Your web presence is growing! Traffic and usage are escalating and you have to maintain a superior level of performance. The state of growth unfolds many opportunities but it also holds challenges as a result of change. Not only does performance affect your operating costs, it also reflects directly on the end-user experience. The marketing and sales departments are probably saying that happier users directly increase sales.
Client-side caching is a feature that stores frequently used information on the client's machine. It provides performance enhancements on the client side by allowing the client to quickly access a file that would have normally be accessed from a server.. Client caching is especially effective when the client disconnects from the server, in that case files can still be accessed from the local cache. Client-side caching is usually defined in the client's browser settings.
Dynamic content caching maximizes performance and scalability Dynamic content caching solutions address the scaling and performance issues of Web servers directly. They work well for heavily visited sites containing many dynamic features that must be tuned to respond quickly and easily. For a growing company anticipating reaching the Web server's maximum processing power, dynamic content caching solutions will expand the Web serverís capacity more effectively than adding additional hardware to manage the load. In certain cases, server-side dynamic caching may be 20 to 100 times faster than processing the page normally.

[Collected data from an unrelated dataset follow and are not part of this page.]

Relaxed structures from a DFT study of interstitial H in amorphous InGaZnO4 (cooled at 270 K/ps)

They can include metastable forms and reference structures, such as a clean host or a free molecule. Learned potentials proposed many of the starting structures, and made any amorphous part.

A periodic cell (24 Ga, 24 In, 96 O and 24 Zn atoms), relaxed in r2SCAN:
168
Lattice="12.9061 0 0 0 12.9061 0 0 0 12.9061" pbc="T T T"
O 6.868 5.551 0.043
O 4.179 4.165 0.12
Zn 2.895 2.797 0.256
Zn 5.65 3.005 0.423
O 2.618 7.083 0.368
Zn 6.324 7.397 0.43
O 4.399 1.427 0.67
Ga 10.692 10.479 0.754
O 6.122 11.989 0.777
O 10.066 4.31 0.89
O 11.334 12.174 0.86
O 7.46 2.832 1.123
O 12.164 6.156 1.105
Zn 10.468 2.403 1.318
In 1.269 5.902 1.324
O 8.945 10.446 1.345
In 8.039 4.828 1.546
O 11.626 9.102 1.496
Zn 0.817 2.168 1.667
In 3.253 8.541 1.716
O 1.598 10.136 1.673
O 1.794 3.954 1.862
O 5.078 7.493 1.905
O 9.595 0.926 2.239
Zn 7.789 1.406 2.423
Zn 10.982 5.357 2.402
O 8.256 7.389 2.415
O 2.281 1.147 2.477
Ga 4.264 1.134 2.538
Ga 8.331 9.207 2.543
In 1.88 12.042 2.521
Ga 11.185 0.035 2.62
O 12.057 1.842 2.562
Zn 6.116 11.801 2.736
O 1.572 7.549 2.907
In 0.124 9.108 3.02
O 6.661 9.939 2.971
O 4.081 12.079 2.999
O 4.358 2.933 3.12
O 12.64 11.713 3.11
O 6.088 0.828 3.209
O 6.585 5.11 3.205
Ga 5.128 6.283 3.268
Ga 2.872 3.987 3.42
O 9.236 4.985 3.38
O 12.242 4.851 3.791
O 3.76 9.081 3.848
O 3.523 5.684 3.872
O 11.688 7.662 3.944
Zn 5.985 3.415 4.019
Ga 7.872 6.464 4.017
O 9.489 9.775 3.958
O 7.816 2.493 4.125
Ga 5.609 9.003 4.151
O 6.157 7.297 4.511
In 12.574 3.005 4.647
O 1.805 3.134 4.607
O 1.949 12.286 4.646
O 10.574 12.481 4.614
Ga 9.042 3.687 4.763
O 7.571 12.178 4.782
Ga 12.367 6.257 4.94
Ga 10.316 8.41 4.893
Zn 1.981 1.296 5.041
In 2.466 7.749 4.962
Ga 9.18 11.293 5.004
O 0.834 9.358 5.068
In 3.879 11.523 5.082
In 12.743 12.153 5.144
Ga 6.864 1.104 5.21
O 9.023 7.195 5.236
O 10.563 2.939 5.517
O 12.879 1.22 5.664
O 5.516 10.108 5.652
O 5.748 2.667 5.828
O 1.093 6.366 5.785
Zn 10.133 1.062 5.895
O 8.18 4.795 5.959
O 5.411 12.891 5.995
O 11.275 6.238 6.432
O 11.044 9.284 6.372
Ga 6.725 11.379 6.382
O 8.196 1.356 6.566
O 8.484 10.603 6.608
Ga 9.43 5.979 6.736
Ga 12.869 9.648 6.667
Zn 4.444 1.559 6.821
O 0.243 3.718 6.798
O 2.571 1.062 6.927
O 3.086 10.887 6.866
Zn 6.533 4.02 7.017
O 3.256 7.932 6.996
O 0.035 11.464 7.089
Ga 1.247 5.197 7.223
O 5.784 5.739 7.289
Zn 11.339 3.527 7.534
O 10.203 12.826 7.512
In 4.531 9.642 7.72
O 2.942 4.825 7.776
O 8.856 7.354 7.837
Zn 2.094 12.089 7.84
In 1.067 2.046 8.002
Zn 7.034 6.921 8.023
In 9.587 9.383 7.953
Zn 11.886 7.09 8.071
O 6.03 11.057 8.087
Ga 8.735 0.762 8.231
O 9.964 4.703 8.163
O 0.336 8.819 8.265
In 4.2 6.467 8.366
O 11.983 1.975 8.572
O 4.534 2.398 8.557
Zn 2.17 8.582 8.643
O 0.281 5.832 8.67
O 5.617 8.138 8.726
In 11.865 12.662 8.724
O 7.087 3.645 8.917
O 1.104 0.067 9.2
O 7.3 0.26 9.248
Ga 3.467 3.719 9.198
Ga 8.883 3.729 9.251
O 10.899 8.114 9.316
O 10.915 10.814 9.348
O 9.415 1.994 9.432
O 3.324 9.861 9.501
O 1.859 3.014 9.718
Ga 6.106 11.804 9.735
In 6.058 1.865 9.783
O 8.471 9.46 9.754
O 2.783 7.132 9.931
O 7.538 6.596 10.033
O 4.56 4.924 10.146
Zn 9.411 7.107 10.064
In 12.36 9.481 10.23
Zn 11.12 2.157 10.472
In 0.933 6.322 10.524
O 4.972 0.144 10.572
In 6.685 8.508 10.577
Ga 9.627 10.506 10.69
O 11.81 0.312 10.864
In 6.684 4.931 10.923
Zn 3.817 8.842 11.037
O 6.07 10.549 11.042
O 11.8 3.891 11.097
O 8.867 4.212 11.064
Zn 0.747 3.414 11.303
In 0.938 0.099 11.359
O 0.653 10.813 11.39
O 6.503 2.829 11.523
O 0.169 7.958 11.462
O 5.085 7.452 11.644
O 10.267 6.518 11.725
O 8.898 11.837 11.668
O 10.753 9.667 11.94
Ga 10.436 4.721 11.985
O 1.611 5.037 11.957
In 3.707 5.865 11.95
Zn 8.297 2.517 12.171
Zn 10.385 0.053 12.251
O 10.062 1.922 12.357
O 7.498 8.685 12.541
In 4.505 12.471 12.509
O 1.201 1.96 12.559
Ga 1.873 10.475 12.697
In 11.496 7.722 12.822
O 3.526 9.723 12.763
In 7.414 10.732 12.756
O 2.404 12.289 12.784

A periodic cell (24 Ga, 1 H, 24 In, 96 O and 24 Zn atoms, charge -1), relaxed in r2SCAN:
169
Lattice="12.9061 0 0 0 12.9061 0 0 0 12.9061" pbc="T T T"
O 4.238 4.275 0.011
Zn 2.812 3.063 0.195
Zn 5.567 2.935 0.334
O 2.509 7.131 0.255
Zn 6.387 7.412 0.373
O 2.028 12.268 0.427
O 4.222 1.486 0.688
Ga 10.586 10.39 0.735
O 5.874 11.956 0.684
O 10.063 4.202 0.843
O 11.303 12.046 0.832
O 12.105 6.055 0.992
O 7.386 2.783 1.067
Zn 10.506 2.294 1.266
In 1.218 5.918 1.29
O 8.836 10.505 1.302
In 8.004 4.748 1.477
O 11.532 9.012 1.46
Zn 0.854 2.095 1.64
O 5.023 7.397 1.73
In 3.223 8.5 1.653
O 1.562 9.953 1.747
O 1.812 3.984 1.83
O 9.546 0.823 2.135
O 8.219 7.49 2.307
Zn 7.774 1.361 2.383
O 12.053 1.67 2.362
Zn 10.98 5.272 2.354
Ga 8.238 9.294 2.52
Relaxed structures: SnO2

Films of SnO2 with (0001) faces were cut to different thicknesses. Each has the bulk's composition, and bare surfaces. The in-plane lattice was held at the bulk's, and all atoms relaxed.

The (0001) surface of SnO2 (P3221), 12.8 Å film, relaxed in PBE:
18
Lattice="5.4817 0 0 -2.7408 4.7473 0 0 0 24.7037" pbc="T T F"
O 3.147 0.355 7.439
O 2.699 3.094 8.304
Sn 0.759 3.372 8.251
O -0.019 1.667 8.759
Sn 3.506 1.512 9.151
O 0.415 4.403 10.016
O 3.653 2.471 11.073
Sn -0.436 3.766 11.808
O 1.457 0.783 12.037
O 1.334 3.877 12.667
Sn 2.438 2.26 12.896
O -1.226 2.819 13.631
O 1.461 1.842 14.688
Sn -0.321 2.467 15.553
O 4.048 0.85 15.945
O -1.288 3.957 16.399
Sn 2.182 1.029 16.453
O 0.86 2.199 17.264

Two factors to keep in mind when considering whether to cache dynamic pages include frequency of content changes and demand level for current content (hit count). Anticipated hit count determines the prioritization of pages to be cache. More popular pages take precedence over less frequently accessed pages. Some caching solutions provide analysis of script popularity on the site. Full page caching Full-page caching is the simplest and most straightforward dynamic caching mechanism. The user defines which page to cache and the server stores it in the cache disk space. In subsequent request for the page, instead of parsing the page, running the script and building the HTML page, the server will locate the existing cached page and send it to the client. The home page for a Web site is an excellent example of a popular page for full-page caching. Generally it is the first page that users see, the most frequently accessed and therefore has the greatest impact on the user experience. As mentioned, when using dynamic content caching the web server no longer creates pages for each request, but sends pre-built copies to the clients. Therefore, users do not see content changes once a page has been cached. Introducing the concept of 'lifetime' settings can solve this problem while still maintaining huge performance gains, even when set as low as two minutes. Lifetime settings permit the server to discard cached pages once their defined lifetime has expired, forcing the application server to reprocess the pages.